The course was held over four days and we were amazed at how much material we covered in that time. The topics we covered ranged from information about the seed production industry in New Zealand, studying the structure of seeds, learning about growing, harvesting and processing seeds, through to laboratory seed testing, and storing seed. I can't speak highly enough of the lecturers - this quick blurb about the course won't do justice to the amount of material we covered in lectures and the laboratories over the four days. (Thanks Craig, Robert, Kay and Reece.)
We were far too busy to take any photographs while on the course but I have found a few photos to try to illustrate a bit of what we were doing....
Here are just a few of the things I learnt about the New Zealand seed production industry:
New Zealand grows more than 25,000 tonnes of grass seed per year, both for reseeding New Zealand pastures and for export.
The fact that our growing season here is opposite to that of the northern hemisphere means that we are able to produce seed ready for northern hemisphere Spring sowings.
Over 50% of the world's hybrid carrot seed is grown in Canterbury.
New Zealand also produces a lot of onion seed.
We visited one of the seed laboratories and saw how the seed is tested for germination, purity and vigour. It was really interesting to see the variety of tests performed at the lab - everything from visually checking seeds to checking root growth under ultraviolet light, performing germination tests under ideal growing conditions, testing seeds that have been chilled, checking for normal vs abnormal growth, even electrical conductivity testing. We really enjoyed our tour of the lab!
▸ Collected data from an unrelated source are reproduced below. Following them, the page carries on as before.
Calculations on Sn3CGe2 (I-4m2) (+0.75% biaxial strain in the (001) plane) with MACE-MPA-0 (machine-learned potential) yield an energy relative to the unstrained cell of 0.731 meV/atom and a mean in-plane stress, positive in tension of 0.640 GPa.
With PET-MAD-S 1.6 (machine-learned potential), we obtain for Tl2Y2S3O (Pm) (-2% biaxial strain in the (001) plane) an energy relative to the unstrained cell of 7.651 meV/atom and a mean in-plane stress, positive in tension of -2.493 GPa.
Calculations on Ta2O5 (Cmmm) (+0.5% biaxial strain in the (100) plane) with PET-MAD-S 1.6+D3(BJ) (machine-learned potential) yield an energy relative to the unstrained cell of 1.057 meV/atom and a mean in-plane stress, positive in tension of 2.413 GPa.
With PET-OMat-S (machine-learned potential), we obtain for BiAlO3 (R3m) (+1% biaxial strain in the (0001) plane) an energy relative to the unstrained cell of 2.450 meV/atom and a mean in-plane stress, positive in tension of 3.333 GPa.
With rev-vdW-DF2, we obtain for ZnPbO2 (P4mm) (-3% uniaxial strain along [100], other dimensions held) an energy relative to the unstrained cell of 5.953 meV/atom and a uniaxial stress, positive in tension of -3.575 GPa.
With GFN1-xTB (tight binding), we obtain for a freestanding sheet of WS2 (+2% uniaxial strain in its plane, at right angles to a shortest lattice vector) an energy relative to the unstrained cell of 3.975 meV/atom and a uniaxial stress, positive in tension of 2.097 N/m.
Calculations on beta-Sn3N4 (+0.75% uniaxial strain along [0001]) with SevenNet-l3i5+D3(BJ) (machine-learned potential) yield an energy relative to the unstrained cell of 0.586 meV/atom and a uniaxial stress, positive in tension of 1.439 GPa.
Calculations on cubic LaAlO3 (Pm-3m) (+1.5% uniaxial strain along [110]) with PBE+D4 yield an energy relative to the unstrained cell of 2.430 meV/atom and a uniaxial stress, positive in tension of 4.989 GPa.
Simulation summary

Q: What does r2SCAN on r2SCAN+rVV10 geometries give for a Ti atom (in C6H23HfN6Ti; bonded to 5 N) of the adsorbed product of the step Hf-N-H* + Ti(NMe2)4 → Hf-N-Ti(NMe2)3* + HNMe2 (earlier: HfCl4 binds at N-H and loses Cl as HCl, then NH3 replaces the grafted group's Cl with NH2, releasing HCl (three times)) on (0001) surface of β-Si$_{3}$N$_{4}$ with NH$_{2}$ and NH coverages of 6.0 and 6.0 nm⁻² (surface coverage 0.67 nm⁻²) (remark: the product may have lower forms)?
A: The ground-state Bader charge of Ti is 2.07 e, the Q$_{Bader}$ of Ti (final state, incl. core-hole charge) is 1.79 e and the Bader electrons gained by the adsorbate upon core-hole creation (overestimates the charge transfer) is 0.15.

Q: What does r2SCAN on r2SCAN+rVV10 geometries give for a surface Ti atom (bonded to 6 Si, and to O of the adsorbate; 0.2 Å below the adsorbate-free surface's top heavy atom) beside reacted O2 (split into 2 × O (on Si and Ti)) on clean (001) face of TiSi$_{2}$ in the C54 structure (surface coverage 0.64 nm⁻²) (remark: the thin slab distorts; the surface is metastable, as it has a lower form; other products may be lower)?
A: The ground-state Bader charge of Ti is 1.28 e and the Q$_{Bader}$ of Ti (final state, incl. core-hole charge) is 0.88 e.

Task: estimate the r2SCAN on r2SCAN+rVV10 geometries result for a surface Ti atom (bonded to H and 5 N; 0.1 Å below the adsorbate-free surface's top heavy atom; one of 2 alike) beside intact adsorbed Si2H6 on clean (100)-oriented TiN surface (surface coverage 0.86 nm⁻²).
Answer: ground-state Bader charge of Ti 1.83 e and Q$_{Bader}$ of Ti (final state, incl. core-hole charge) 1.45 e

Q: What does r2SCAN meta-GGA give for $\mathrm{Ti_{i}}$ migration in Ta$_{2}$N (ditantalum nitride) (P$\bar{3}$1m)?
A: The Bader charge on Ti in the most stable configuration is 0.69 e, the Ti magnetic moment in the lowest-energy configuration is 0.0 μB, the relaxation volume in the lowest-energy state is 21.1 Å³, the d$_{min}$(Ti-N) in the lowest-energy configuration is 1.98 Å and the d$_{min}$(Ti-Ta) in the lowest-energy configuration is 2.16 Å.

Q: What does r2SCAN on r2SCAN+rVV10 geometries give for a Ti atom (in I3Ti; bonded to 3 I, and to 2 Ru and 2 Al of the surface) of reacted TiI4 (split into I3Ti (on Al and Ru) and I (on Al and Ru)) on clean (110)-oriented RuAl surface (surface coverage 1.00 nm⁻²) (remark: other products may be lower)?
A: The ground-state Bader charge of Ti is 1.32 e, the Q$_{Bader}$ of Ti (final state, incl. core-hole charge) is 0.94 e and the Bader electrons gained by the adsorbate upon core-hole creation (overestimates the charge transfer) is 1.26.

Q: What does r2SCAN meta-GGA give for a Ti atom (bonded to 5 N at 2.07 to 2.16 Å and 1 O at 2.11 Å; in the electrode's outer plane) in a stack of TiN(001)/a-HfO$_{2}$/TiN(001) MIM structure (remark: one small model of the interface; the stack has a lower, rebuilt form)?
A: The ground-state Bader charge of Ti is 1.94 e.

Task: estimate the r2SCAN meta-GGA result for cleavage through a sheet of Ti on Cu sites in the (111) plane of Cu (Fm-3m) (4.52 Ti per nm² or 1 per 4 primitive cells of the plane, neutral cell, cut between atomic planes 2.06 Å apart, with Ti in the crystal before cleaving).
Answer: Bader charge on Ti 1.34 e, d$_{min}$(Ti-Cu) 2.527 Å and expansion perpendicular to the sheet 0.13 Å

Task: estimate the r2SCAN on r2SCAN+rVV10 geometries result for a Ti atom (in Cl2Ti; bonded to 2 Cl, and to 2 O and Mo of the surface) of reacted TiCl4 (split into Cl2Ti (on Mo and O) and 2 × Cl (on Mo)) on Mo(110) slab with a p(2×1) array of O adatoms in threefold-coordinated hollows (½ monolayer) (surface coverage 0.89 nm⁻²) (remark: other products may be lower).
Answer: ground-state Bader charge of Ti 1.93 e, Q$_{Bader}$ of Ti (final state, incl. core-hole charge) 1.57 e and Bader electrons gained by the adsorbate upon core-hole creation (overestimates the charge transfer) 1.25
Crystal  Space group  Case  Functional  Energy relative to the unstrained cell [meV/atom]  Shear stress [GPa]
In₂Ga₃AlSb₆  P3m1  +1.5% shear strain between [1-100] and [11-20]  PBE+D3(BJ)  0.458  0.358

crystal & space group & functional & remark & alloy formation enthalpy from the R3m parent compounds WMoS₃Se and WMoTe₃Se [meV/atom] \\
\hline
monoclinic W₂Mo₂Te₃S₃Se₂ & Pm, #6 & OFR2 & doubtful: it includes the strain energy of another functional's geometry & -0.287 \\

GGA-PBEsol predicts that tetragonal Al3CoNiRu in P4mm (-1% (001) biaxial strain) has a phonon-limited resistivity at 300 K of 9.5 μΩ cm.

PET-OMat-S (machine-learned potential) gives RbScGeBr5Cl in P1 a shear modulus (Hill average) of 4.89 GPa, a Young's modulus (Hill average) of 12.91 GPa, a highest zone-centre vibration of the computed cell of 272.2 cm⁻¹, an energy of mixing from RbScGeCl6 and RbScGeBr6 in the P312 structure of -0.534 meV/atom, a Poisson's ratio (Hill average) of 0.319 and a longitudinal speed of sound in a polycrystal of 2.408 km/s.

GGA-PBEsol gives tetragonal Ir2NiZr in P4/mmm (remark: without LO-TO splitting) a highest zone-center phonon of 229 cm⁻¹.

HSE predicts that ScPt2Zn3 in P6/mmm (-0.5% biaxial strain in the (0001) plane) has a volume of 16.2 Å³ per atom.

B1WC predicts that rhombohedral Ag3As2FrRb2 in R-3m (cell parameters taken from FrRb2Ag3Sb2) has a calculated band gap of 1.89 eV.

GGA-PBEsol gives MoPd2Zn in I4/mmm a density of states within about 0.4 eV of the Fermi level of 1.001 states/eV per atom, a shear modulus (Hill average) of 59.58 GPa, a Young's modulus (Hill average) of 163.4 GPa, a highest zone-centre vibration of the computed cell of 246.6 cm⁻¹ and a Poisson's ratio (Hill average) of 0.371.

PET-OMAD-S (machine-learned potential) gives triclinic ordered Ag2ZnSiSe1.5S2.5 in P1 (+4.5% strain applied along the [100] axis) a volume of 21.7 Å³ per atom.

GGA-PBEsol gives tetragonal Ru3Ti2 in I4/mmm a lowest optical phonon at the zone centre (negative if imaginary) of 82.75 cm⁻¹.

r²SCAN predicts that trigonal GeSiSn in P3m1 (+2% (0001) biaxial strain) (remark: without LO-TO splitting) has a highest zone-center phonon of 449 cm⁻¹.

r²SCAN gives trigonal AgCuLi in P3m1 a phonon-limited resistivity at 300 K of 7.2 μΩ cm.

r²SCAN predicts that hexagonal C3TaV2 in P-6m2 (remark: doubtful) has a formation energy of -0.21 eV per atom.

r²SCAN predicts that ZrGeO4 in I41/a (+1.6% biaxial strain in the (100) plane) has a lowest optical phonon at the zone centre (negative if imaginary) of 165.4 cm⁻¹.

SevenNet-l3i5 (machine-learned potential) predicts that triclinic CuNbO6V in P1 (remark: without LO-TO splitting) has a highest zone-center phonon of 890 cm⁻¹.

SCAN predicts that trigonal Al4LiY in P-3m1 has a volume of 19.2 Å³ per atom.

GGA-PBEsol gives cubic CoInMnNi in F-43m a formation energy of -0.01 eV per atom.

HSE gives trigonal Co2In3 in P-3m1 (remark: doubtful; without LO-TO splitting) a highest zone-center phonon of 187 cm⁻¹.

r²SCAN gives rhombohedral BiI6InRb2 in R-3 (-3.6% (11-20) biaxial strain) a calculated band gap of 1.06 eV.

LDA predicts that hexagonal CuGeSr in P6_3/mmc has a formation energy of -0.44 eV per atom.

MS1 predicts that orthorhombic Co2MoTa in Pmmm has a density of states within about 0.2 eV of the Fermi level of 0.885 states/eV per atom.

r²SCAN gives MgPb3S2Se2 in Pmm2 a lowest optical phonon at the zone centre (negative if imaginary) of -52.80 cm⁻¹.

HSE predicts that rhombohedral CsK2RbSb2Zn in R3m has a volume of 48.0 Å³ per atom.

r²SCAN predicts that Al3B2P3As2 in R3m (-1.5% biaxial strain in the (0001) plane) has a volume of 17.4 Å³ per atom.

HSE06+D3 gives tetragonal MgO2Sn in I4mm (biaxially strained by +1% in the (100) plane, cell otherwise fixed) a calculated band gap of 2.86 eV.

SevenNet-l3i5 (machine-learned potential) predicts that Ba2CuO2F2 in I4/mmm (+1.8% shear strain between [110] and [001]) (remark: doubtful: the differences between the cells may be largely numerical noise or rounding; without LO-TO splitting) has a highest zone-center phonon of 469 cm⁻¹.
- trigonal CoAs2O6 (P-31m): DFT-HSE06 (remark: not the ground state) formation enthalpy -1.36 eV/atom
- tetragonal CsRbMg2P2 (P4mm): vdW-DF-cx volume per atom 27.7 A^3/atom
- trigonal Cd2Hg2SSe3 (P3m1): mTASK directionally averaged hole effective mass (harmonic mean) 0.210 mₑ
- triclinic Si3CO8 (P1): DFT-PBEsol mean C–neighbor distance (4 nearest neighbors) 1.385 Å
- Au (Fm-3m): PET-OMat-S (machine-learned potential) volume per atom 17.9 A^3/atom; vs measured: volume = 16.96 Å³/atom (diffraction)
- monoclinic Sc2Hf2O7 (C2/m): DD-r2SCANH calculated direct band gap 7.375 eV
- rhombohedral MgCu4S3Te2 (R3m): DFT-PBEsol lowest ω_opt(Γ) (< 0 if imaginary) 14.19 1/cm
- BaSr2ZnSi2O8 (P-3m1), -1.5% biaxial strain in the (11-20) plane: rigid-ion Morse (force field) E_strained − E_unstrained 3.909 meV per atom, direction-averaged in-plane stress σip (positive for tension) -3.224 GPa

Then it was our turn .... we were let loose in the lab at the university to perform our own drying tests and process the results of some germination tests that had been set up for us. (with great hilarity at times!)
We also spent some time at the microscopes, having a look at the various seed structures in detail - no two seeds were the same - it was so fascinating to see what the inside of a capsicum seed looked like, with the tiny embryo ready to grow!
Some of the other course participants were from the seed processing side of the industry, so we were glad to have the chance to talk to them about how they process seed crops ready for sale and storage - there is a lot of science behind the moisture levels down to which they dry seed for optimum storage and viability and we really enjoyed finding out more about this side of the industry.
We were glad to get the chance to find about more about the different treatments applied to seeds and get more info about seed dormancy and seed storage. It was great to get the opportunity to learn more about seeds and we came home exhausted but really grateful that we had attended such a high quality and challenging course - thanks to Gerard who had the "seed" idea for this course and made it happen for us and also to Barb and the rest of the Kings Seeds team for holding the production fort for us while we were away! We're looking forward to the next one!